__Reading text__
=====
Home Alone

Yesterday, for the first time ever, I left Nizzar home alone with his two older siblings while I went to work. No choice, because the old maid dah balik kampong while the new maid will only be back tomorrow from Tanjung Balai.

I’ve never left Nizzar alone at home with his brother or sisters. There was always a maid present because I didn’t trust the kids with the little boy.

From my observation, I noticed that the older kids had very little patience for their little brother. Even in my presence, budak kecik tu selalu kena marah or yelled at for being naughty or demanding.

The older kids prefer to do their own things without interference from the little one. The maid will be the one looking after him the whole day.

The older children never seemed to want to do anything around the house except eat, sleep and do their own things. Suruh jaga adik will be met with much hesitation.

So, now you know why I was paranoid about leaving him alone with his kakak and abang? I always had this cynical feeling that if I left him alone under their care, his stepbrother and sisters would torture him like in Cinderella. No, I dare not risk it!
=====
__What the task requires__
Answer these questions using the text about leaving Nizzar at home.
1. With whom was Nizzar left while the writer went to work?
2. From where will the new maid be coming back?
3. Which story does the writer mention when describing the fear of what the stepbrother and sisters would do?
=====
We ran rev-vdW-DF2 on the band of the P-H stretch of PH2 bonded to Si (2 modes per cell) at the reacting site after the step PH3(g) → PH2* + H* (at the two atoms of one dimer (bare Si and bare C)) on Si(001)-2×1 surface without adsorbates (2.4 nm² cell) (remark: the product may have lower forms) and found that its harmonic wavenumber (intensity-weighted mean) is 2258 cm-1.
When the band of the symmetric N-H stretch of NH2 bonded to Hf and Si (one mode per cell) at the reacting site after the step N-H* + Hf(NEtMe)4 → N-Hf(NEtMe)3* + HNEtMe on β-Si3N4(0001) with 6.0 NH2 and 6.0 NH per nm² (1.5 nm² cell) is calculated with r²SCAN+rVV10 (remark: such values missed their lab check in r2SCAN+rVV10; the product may have lower forms), the harmonic wavenumber is 3443 cm-1, the anharmonic wavenumber (Morse estimate) is 3285 cm-1 and the harmonic wavenumber with D in place of H is 2491 cm-1.
When the vacancy–Si complex (V$_{In}$–Si$_{In}$) in InP (charge -2, Cs symmetry, local vibrational mode: the 4th highest of 6 found about its light atoms, mostly of atoms other than the defect's Si, in a phonon gap) is calculated with r2SCAN meta-GGA (remark: its lab check passed, but had no case like this; further local modes may be missing), the harmonic wavenumber is 238 cm-1 and the harmonic wavenumber (³⁰Si in place of ²⁸Si at the defect's Si) is 237 cm-1.
We ran PBEsol at r²SCAN's lattice on Mg on Zn's site next to interstitial H in wurtzite ZnO (space group P63mc) (charge +1, Cs symmetry, local vibrational mode: the 3rd highest of 7 found about its light atoms, a bend or wag of H across its bond to O) and found that its harmonic wavenumber is 627 cm-1.
We ran rev-vdW-DF2 on the band of the antisymmetric Si-C stretch of CH3 bonded to Si (mixed with the rock of CH3 bonded to Si; one mode per cell) at the reacting site after the step N-H* + SiMe3(NMe2) → N-SiMe3* + HNMe2 on AlN(10$\bar{1}$0) surface with each top-layer Al capped by one NH$_{2}$ and each top-layer N by one H (0.9 nm² cell) (remark: the product may have lower forms) and found that its harmonic wavenumber is 672 cm-1.
We ran rev-vdW-DF2 on the band of the bend of CH bonded to two C and Hf (the 2nd highest in wavenumber of 6 such; one mode per cell) at the reacting site after the step O-Hf(C5H5)(NMe2)2* → O-HfH(C5H5)(NMe2)* + MeN=CH2 (earlier: HfCp(NMe2)3 binds at O-H and loses NMe2 as HNMe2) on α-cristobalite SiO$_{2}$(101) surface with 4.9 single silanol groups per nm² (1.6 nm² cell) (remark: such values missed their lab check in r2SCAN+rVV10; the product may have lower forms) and found that its harmonic wavenumber is 1237 cm-1.
We ran r2SCAN meta-GGA on the O–C complex (O$_{i}$–C$_{i}$) in 4H-SiC (4H polytype, charge +2, Cs symmetry, local vibrational mode: the 3rd highest of 6 found about its light atoms) (remark: further local modes may be missing) and found that its harmonic wavenumber is 1052 cm-1, its harmonic wavenumber (¹³C in place of ¹²C at the defect's C) is 1049 cm-1 and its harmonic wavenumber (¹⁸O in place of ¹⁶O at the defect's O) is 1012 cm-1.
When the band of the O-H stretch of OH bonded to Hf (one mode per cell) at the reacting site before the step O-H* + WF6 → O-WF5* + HF on ($\bar{1}$11) facet of monoclinic HfO$_{2}$ hydroxylated to 2.3 terminal and 2.3 bridging OH sites per nm² (1.3 nm² cell) is calculated with rev-vdW-DF2 (remark: such values missed their lab check in r2SCAN+rVV10), the harmonic wavenumber is 3684 cm-1.
We ran r2SCAN meta-GGA on Nb on Zr's site next to interstitial H in monoclinic ZrO2 (space group P21/c) (charge -1, C1 symmetry, local vibrational mode: the 2nd highest of 3) and found that its harmonic wavenumber is 1223 cm-1 and its harmonic wavenumber (D in place of the defect's H) is 890 cm-1.
When the band of the antisymmetric deformation of GeH3 bonded to Si (2 modes per cell) at the reacting site after the step GeH4(g) → GeH3* + H* (at the two atoms of one dimer (bare Si and bare Si)) on clean Si0.75Ge0.25(001)-2×1 (2.4 nm² cell) is calculated with rev-vdW-DF2 (remark: the product may have lower forms), the harmonic wavenumber (intensity-weighted mean) is 844 cm-1.
We ran PBEsol at r²SCAN's lattice on a vacancy of O next to interstitial H in HfZrO4 (space group Pc) (polar orthorhombic phase, Hf and Zr in alternate (001) planes, charge -3, at a 3-fold site of O, C1 symmetry, local vibrational mode: the highest of 3) and found that its harmonic wavenumber (96-site cell, one k-point) is 1539 cm-1.
We ran ωB97X-D3(BJ) on gaseous BHCl2⁻ (doublet, anion of: dichloroborane) and found that its harmonic wavenumber (mode 1 of 6 in ascending order) is 238 cm-1, its harmonic wavenumber (mode 2 of 6 in ascending order) is 581 cm-1, its harmonic wavenumber (mode 3 of 6 in ascending order) is 646 cm-1, its harmonic wavenumber (mode 4 of 6 in ascending order) is 733 cm-1, its harmonic wavenumber (mode 5 of 6 in ascending order) is 995 cm-1 and its harmonic wavenumber (mode 6 of 6 in ascending order) is 2530 cm-1.
We ran rev-vdW-DF2 on the band of the Ge-O stretch of O bonded to Ge and Si (mixed with the Si-O stretch of O bonded to Ge and Si; one mode per cell) at the reacting site after the step O-H* + SiMe3(NMe2) → O-SiMe3* + HNMe2 on (2×1)-reconstructed Ge(100) surface with each dimer capped by one OH and one H and all OH on the same side of the row (1.3 nm² cell) (remark: the product may have lower forms) and found that its harmonic wavenumber is 482 cm-1.
When gaseous LaI3⁻ (doublet, anion of: lanthanum triiodide) is calculated with ωB97X-D3(BJ), the harmonic wavenumber (mode 1 of 6 in ascending order) is 22 cm-1, the harmonic wavenumber (mode 2 of 6 in ascending order) is 30 cm-1, the harmonic wavenumber (mode 3 of 6 in ascending order) is 32 cm-1, the harmonic wavenumber (mode 4 of 6 in ascending order) is 127 cm-1, the harmonic wavenumber (mode 5 of 6 in ascending order) is 186 cm-1 and the harmonic wavenumber (mode 6 of 6 in ascending order) is 186 cm-1.
We ran r2SCAN meta-GGA on a B atom occupying a Si lattice site in sinoite (Si$_{2}$N$_{2}$O) (charge -1, C1 symmetry, local vibrational mode: the highest of 3, mostly of atoms other than the defect's B, in a phonon gap) (remark: its lab check passed, but had no case like this) and found that its harmonic wavenumber is 838 cm-1.
We ran ωB97X-D3(BJ) on gaseous CrBr3⁺ (triplet, cation of: chromium tribromide) (remark: a ground state's spin is unsure) and found that its harmonic wavenumber (mode 1 of 6 in ascending order) is 36 cm-1, its harmonic wavenumber (mode 2 of 6 in ascending order) is 53 cm-1, its harmonic wavenumber (mode 3 of 6 in ascending order) is 88 cm-1, its harmonic wavenumber (mode 4 of 6 in ascending order) is 261 cm-1, its harmonic wavenumber (mode 5 of 6 in ascending order) is 414 cm-1 and its harmonic wavenumber (mode 6 of 6 in ascending order) is 473 cm-1.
=====
__Solution for this problem__
1. He was left with his two older siblings.
2. She will be coming back from Tanjung Balai.
3. The writer mentions Cinderella.